US News

Capitalism is good, says ‘pro-biz’ Bam

WASHINGTON — Talk about moving to the political center!

President Obama hosted some of the country’s top CEOs in Washington yesterday — sounding more like a champion of free markets and lower taxes than a big-government spender.

It was clearly an effort by Obama to patch relations with critics from Wall Street who view him as hostile to business interests — just days after he huddled with Bill Clinton about the economy, sources said.

“I believe that the primary engine of America’s economic success is not government. It’s the ingenuity of America’s entrepre- neurs, it’s the dynamism of our markets,” said Obama, who has overseen unprecedented leaps in government expansion and spending aimed at jump-starting the economy.

Obama said his guiding principle for any policy dealing with the economy “is not whether it’s good short-term politics or meets somebody’s litmus test. It’s whether it will help spur businesses, jobs and growth.”

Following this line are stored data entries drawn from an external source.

tetragonal LiNa2CN2 (P4/nmm), (112) slab by ML-r2SCAN+rVV10 → work function 2.26 eV
triclinic C26H34O8 (P1) by ML-r2SCAN meta-GGA → electronic permittivity by r2SCAN 2.61
trigonal CuPt4Pd7 (P-3m1) by ML-r2SCAN meta-GGA → plasma frequency 6.13 eV
rhombohedral CdCaTe2 (R-3m), La_Ca center by ML-r2SCAN+rVV10 with HSE06 band edges (remark: further charges may be stable) → transition level above valence band (+1/0) 1.57 eV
## LaCoO<sub>3</sub> (lanthanum cobaltite) in Pnma, oxygen vacancy hopping, ion charge: -2, path: the easiest
ML-r²SCAN on a learned potential's paths results
diffusion energy barrier: 0.75 eV

## U<sub>2</sub>Zr<sub>2</sub>NaC<sub>8</sub> in R3m, carbon vacancy hopping, path: the easiest
ML-r²SCAN on a learned potential's paths results
diffusion energy barrier: 1.47 eV

## GaMo<sub>5</sub> in Cmmm, molybdenum vacancy hopping, path: the easiest
ML-r²SCAN on a learned potential's paths results
diffusion energy barrier: 1.43 eV

## Al<sub>2</sub>Ga<sub>3</sub>P<sub>3</sub>S<sub>3</sub> in Pmm2, phosphorus vacancy hopping, ion charge: 2, path: the easiest
ML-HSE06 on a learned potential's paths results
diffusion energy barrier: 1.62 eV

## Sr5(PO4)3F in P63/m, F migration by the vacancy mechanism, charge: -1, path: the easiest
ML-r²SCAN on a learned potential's paths results
diffusion energy barrier: 0.48 eV

## P<sub>2</sub>O<sub>5</sub> (phosphorus pentoxide) in C2/c, oxygen vacancy hopping, ion charge: -2, path: the easiest
ML-r²SCAN on a learned potential's paths results
diffusion energy barrier: 1.28 eV

## W3C2 in Amm2, W migration by the vacancy mechanism, path: the easiest
ML-r²SCAN on a learned potential's paths results
diffusion energy barrier: 3.38 eV

## La3Si2O8F in C2/c, F migration by the interstitial mechanism, charge: -1, path: the easiest
ML-r²SCAN on a learned potential's paths results
diffusion energy barrier: 0.35 eV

Estimates, from a fitted model

# ML-estimated atomic volume [Å³]; ML-estimated room-temperature thermal conductivity [W/(m K)]
ScSi3Ru3: 14.5, 8.6
InSBr: 27, 1.79
Rb2PtC4N4Cl2: 21, 1.29
CuAl0.11Ga0.89O2: 11.2, 4.87
ZnFeAs2F4: 15.9, 1.95
Ag2GeTeS6: 23, 0.56
H5SnC4S2O: 13.5, 1.73
TeP (Pbca): 27, 2.94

## rhombohedral Bi$_3$LaO$_6$ (space group R$\bar{3}$, rhombohedral)
ML-r2SCAN+SOC results
valence spin splitting coefficient α: 0.000 eV Å

## orthorhombic Pd$_6$MgSb$_2$P$_2$ (space group Amm2, orthorhombic)
ML-r2SCAN meta-GGA results
highest plasma frequency: 4.4 eV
* ErYSi₁₂Ge₄O₂ (P4): ML-r²SCAN G 65 GPa
* SrNi4Rh8 (P63/m): ML-r²SCAN G 76 GPa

Machine-learning estimates for materials that may not exist

Crystal	Space group	Functional	γ_surf [J/m^2]
(001)-oriented Ba3Au2Ge4 surface	C2/m	ML-DFT (r2SCAN)	0.65
(110)-oriented Rh2TaNi surface	I4/mmm	ML-DFT (r2SCAN)	2.76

Properties predicted by machine learning for materials that may not exist:

Task: estimate the ML-r2SCAN with HSE06 band edges result for YAg on SiGe(001) (remark: this method failed a lab check).
Answer: Schottky barrier Φn 0.3 eV

Q: What does ML-r2SCAN with HSE06 band edges give for TiP on Si(110) (remark: this method failed a lab check)?
A: The Schottky barrier Φn is 0.4 eV.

Estimates, from a fitted model

# ML-estimated E_g [eV]; ML-estimated formation enthalpy [eV/at.]; ML-estimated atomic volume [Å³]
C3H10PBr [Pnma], 5.90 -0.20 11.46
K3Bi2Cl9 (potassium bismuth chloride), 3.07 -1.56 30.4
In2SnS (indium tin sulfide), 0.45 -0.30 29.3
Ta4N3Cl11, 2.64 -1.41 23.9
PbTa2Ge2O11, 3.46 -2.27 12.49
La0.26Y0.74H3 (lanthanum yttrium hydride), 2.34 -0.62 10.19
Sr0.8Ca0.2O (strontium calcium oxide), 5.56 -3.11 16.33
BaS2.98Se0.02, 2.50 -1.30 24.8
Estimates from a network trained on simulations:

compound & space group & functional & V$_{d}$ \\
\hline
Mn5As2Pb2F24 & Pmn21 & ML-r²SCAN+U shifted to the HSE06 gap & 50.0 \\
NiAs2O4 & C2/c & ML-r²SCAN+U shifted to the HSE06 gap & 26.1 \\
Ag2Pb3Br8 & C2/m & ML-r²SCAN shifted to the HSE06 gap + spin-orbit coupling & 10.7 \\
La$_{2}$CoSnO$_{6}$ & C2/m & ML-r²SCAN+U shifted to the HSE06 gap & 34.9 \\
Li$_{3}$Lu(BO$_{3}$)$_{2}$ & P2$_{1}$/c & ML-r²SCAN shifted to the HSE06 gap & 68 \\
SrCa$_{2}$WO$_{6}$ & R$\bar{3}$ & ML-r²SCAN shifted to the HSE06 gap & 27.4 \\
Fr$_{2}$RbYF$_{6}$ & Fm$\bar{3}$m & ML-r²SCAN shifted to the HSE06 gap & 85 \\
Cs$_{3}$Li$_{3}$Er$_{2}$S$_{6}$ & P$\bar{1}$ & ML-r²SCAN+rVV10 shifted to the HSE06 gap & 19.3 \\
Y$_{4}$H$_{3}$F$_{3}$O$_{4}$Ca & Pca2$_{1}$ & ML-r²SCAN+rVV10 shifted to the HSE06 gap & 42.1 \\
Cu3ZnFe8O16 & P1 & ML-r²SCAN+U shifted to the HSE06 gap & 11.8 \\
Si16H14N4O & Pbcn & ML-r²SCAN+rVV10 shifted to the HSE06 gap & 11.4 \\
CaBiO2Cl & Cmcm & ML-r²SCAN shifted to the HSE06 gap & 28.1 \\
Surrogate-model predictions for real and hypothetical materials (not first-principles results):

With ML-r2SCAN+rVV10 with HSE06 band edges, we obtain for Ga₂O₃(0001) (R3̄c) deposited on CaSnO₃(0001) (R3̄) a valence offset (film less substrate) of 0.46 eV.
Properties predicted by machine learning for possibly hypothetical materials (not first-principles results):

| compound | space group | functional | electronic contribution to the dielectric constant |
|---|---|---|---|
| PdGeSe3 | #12 | ML-HSE06 hybrid DFT | 8.0 |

ML estimates for materials that may not exist (not calculations).

With ML-HSE06 with spin-orbit coupling, we obtain for HgSb2 (P-3m1) a predicted band gap E_g of 0.00 eV.

With ML-DFT (r2SCAN), we obtain for Tl3Ge2AuI2Cl14 (Pa-3) an electronic contribution to the dielectric constant from r2SCAN of 3.96.

With ML-r²SCAN+rVV10 with HSE06 band edges, we obtain for a film of ScSi (111) on HfS2 (0001) (remark: this method failed a lab check) a Φ_Bn of 0.22 eV.

Calculations on LaMg2Pt4Al (R-3m) with ML-DFT (r2SCAN) yield an E_form of -1.00 eV per atom.

With ML-DFT (r2SCAN), we obtain for the Pt2Ca (111) surface (Fd-3m) a surface energy of 1.41 J m-2.

With ML-DFT (r2SCAN), we obtain for Na2SbAsSe4 (P-1) an electronic contribution to the dielectric constant from r2SCAN of 8.1.

Calculations on the Zn3CdS4 (120) surface (Pmn2_1) with ML-r²SCAN+rVV10 yield a surface energy of 0.58 J m-2.

With ML-r²SCAN+rVV10 with HSE06 band edges, we obtain for a film of PtCoO2 (0001) on BaCu2S2 (100) (remark: this method failed a lab check) a Φ_Bn of 1.21 eV.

Crystal & Space group & Functional & Width of hyperbolic range [eV] \\
\hline
Sc$_4$Ir$_2$CuAu & R$\bar{3}$m & ML-r2SCAN meta-GGA & 0.000 \\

He also applauded Senate passage of an $858 billion deal he reached with Republicans that extends the Bush tax cuts for two years, slashes the payroll tax for a year and extends jobless benefits. The House of Representatives is expected to take up the bill as early as today.

But critics saw Obama’s high-profile business summit as disingenuous.

“This man is not about free American enterprise,” said Peter Morici, a business professor at the University of Maryland.

More than any president — Democrat or Republican — going back at least as far as Lyndon Johnson, Obama believes in exhaustively and aggressively regulating every sector of the economy, Morici said.

“This guy truly wants to micromanage the economy,” he said.

Obama’s clashes with the business community drew scorn in last month’s midterm elections from the US Chamber of Commerce, which spent tens of millions of dollars — the vast majority in support of Republican candidates, who have regained control of the House.

Things got so ugly that Obama took the unusual step of publicly attacking the chamber, accusing the business group of funneling foreign money into US political campaigns.

Critics say Obama has no choice but to move to the political center because of the drubbing his party took in the midterm elections over his liberal policies.

Obama is “doing what he needs to do,” said Peter Flaherty, president of the National Legal and Policy Center. “It all comes down to jobs. It is hard to be anti-business and pro-jobs at the same time.”

The public seems to support Obama’s shift to the center. A Wall Street Journal/NBC poll released last night found that a clear majority of Americans want Washington leaders to compromise rather than stick to ideological positions.

Meanwhile, on Capitol Hill, the Senate by 81-19 voted to extend the expiring Bush tax cuts for all income levels for two more years.